Some nonprofits in the nation’s largest city are worried about the probable election of Bill de Blasio as New York’s next mayor because of his potential impact on philanthropy and social service providers there, and two recent media pieces are a reflection of that. But I might add that the operating word in that last sentence is “some.” DeBlasio has strong ideas on many topics, such as charter schools, as NPQ has reported previously, and the mayor of New York has an outsized influence on funding for the local nonprofit sector as well as on public policies that impact them. But does he pose a threat to the nonprofit sector, or to the status quo of the nonprofit sector, and to whose benefit? We’ll be interested to hear from our colleagues in New York on the matter.
“‘This is why we can’t have nice things,’ New Yorkers might have muttered when they heard the news: Bill de Blasio, a shoo-in to be elected mayor next month, supports a plan to gut one of New York City’s most successful policy innovations of the past three decades,” says Evan Sparks in a blog post on the Weekly Standard website, entitled “Would-Be New York City Mayor Would Gut Central Park.”
Sparks is a contributing editor at Philanthropy magazine. He is referring to de Blasio’s support of a plan to redistribute money from Central Park’s operating budget to other, smaller parks throughout the city, not by moving money around within the city’s parks budget, but through a proposal “to raid the assets of the private nonprofit group that runs Central Park.” This was previously reported upon in another NPQ newswire.
The proposal is a state senate bill that would create a new “Neighborhood Parks Alliance” to redirect money to city parks considered neglected. The money would come from management conservancies like the Central Park Conservancy, the High Line, and other private conservancies with operating budgets over $5 million, who would be required to surrender 20 percent of their operating budgets. Sparks doubts the plan to seek funding from private, nonprofit groups would pass constitutional muster, but if it did, he says the result would be “dreadful for all parks—and philanthropy—in New York City.”

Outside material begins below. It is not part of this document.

Simulation summary

Co2 Ir3 W1 (#12), -0.75% uniaxial strain along [001]; MACE-MPA-0 (machine-learned potential); cell volume per atom 13.6 Å³/atom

The Central Park Conservancy took on the task of reversing decades of physical neglect and social decay in the 1970s. The idea was that Central Park needed more than contributions from rich Manhattanites; it also needed new management, independent from the city’s parks bureaucracy. The conservancy was eventually awarded a long-term contract by the city to manage the park—the city pays a management fee to the conservancy and provides public safety, while the conservancy raises the large majority of its budget and employs 90 percent of the park’s staff. Everyone acknowledges that Central Park has been transformed by this arrangement.
The Central Park Conservancy inspired similar efforts throughout the city and across the country, especially for center-city parks with historic landmarks, complex landscaping, athletic facilities, performance venues, zoos, food and beverage services, etc. Conservancies are also good at generating funds and interest, and most park advocates say that the conservancy model has supported a renaissance of urban green space. Donors have come through in big numbers, and Sparks says that money has become a target for de Blasio, who has been quoted as saying that “some of that has to be moved to where the need is greatest, in neighborhood parks that are really suffering.”
Sparks and others don’t think de Blasio’s plan will work; he says Central Park attracts donors because it serves so many people from so many walks of life, and people want to give to a particular park. He calls the proposal “a tacit 20 percent tax on all gifts to New York’s big park conservancies.” He also calls it “an assault on the principle of philanthropic freedom—the liberty that all Americans have always enjoyed to choose the objects of their private giving.
By endorsing this plan, de Blasio is substituting his policy preferences for the charitable choices of thousands.” He also thinks the parks bill would cut off future conservancy efforts, something a number of conservancy leaders agree with. But, open space equity advocates from those neighborhoods with “suffering” parks support the idea.
Meanwhile, Adam Dickter, assistant managing editor of New York’s Jewish Week, delves into de Blasio’s track record with issues of interest to the Jewish community, particularly the ultra-Orthodox, who comprise a growing proportion of the city’s Jewish population, both in terms of numbers and influence.
“A Mayor de Blasio, the first Democrat to hold office since 1993, will also encounter pressures from Jewish groups based on campaign positions he’s taken,” said the article, continuing that “others will remember his support for day care vouchers, eliminated by [outgoing Mayor Mike] Bloomberg, that have heavily assisted large struggling Orthodox families. He has also said he’d be open to ways of helping religious and other private schools get more public funding, if it doesn’t conflict with the law.”
Social service organizations all over the city will be looking at how their contracting processes may change. The Bloomberg administration’s strict businesslike regulations regarding contracting with the city rankled Latino nonprofit leaders (NPQ had a newswire on this matter, as well).
But the paper reports that de Blasio is a major critic of the councilmember earmarking process for specific organizations because of corruption, and has called for that system to be scrapped. How that plays out depends on who becomes the Council’s next speaker. This uncertainty is causing anxiety within the Jewish social service network at a time when some programs have been frozen because of a state probe of misappropriated funds at the Metropolitan Council on Jewish Poverty.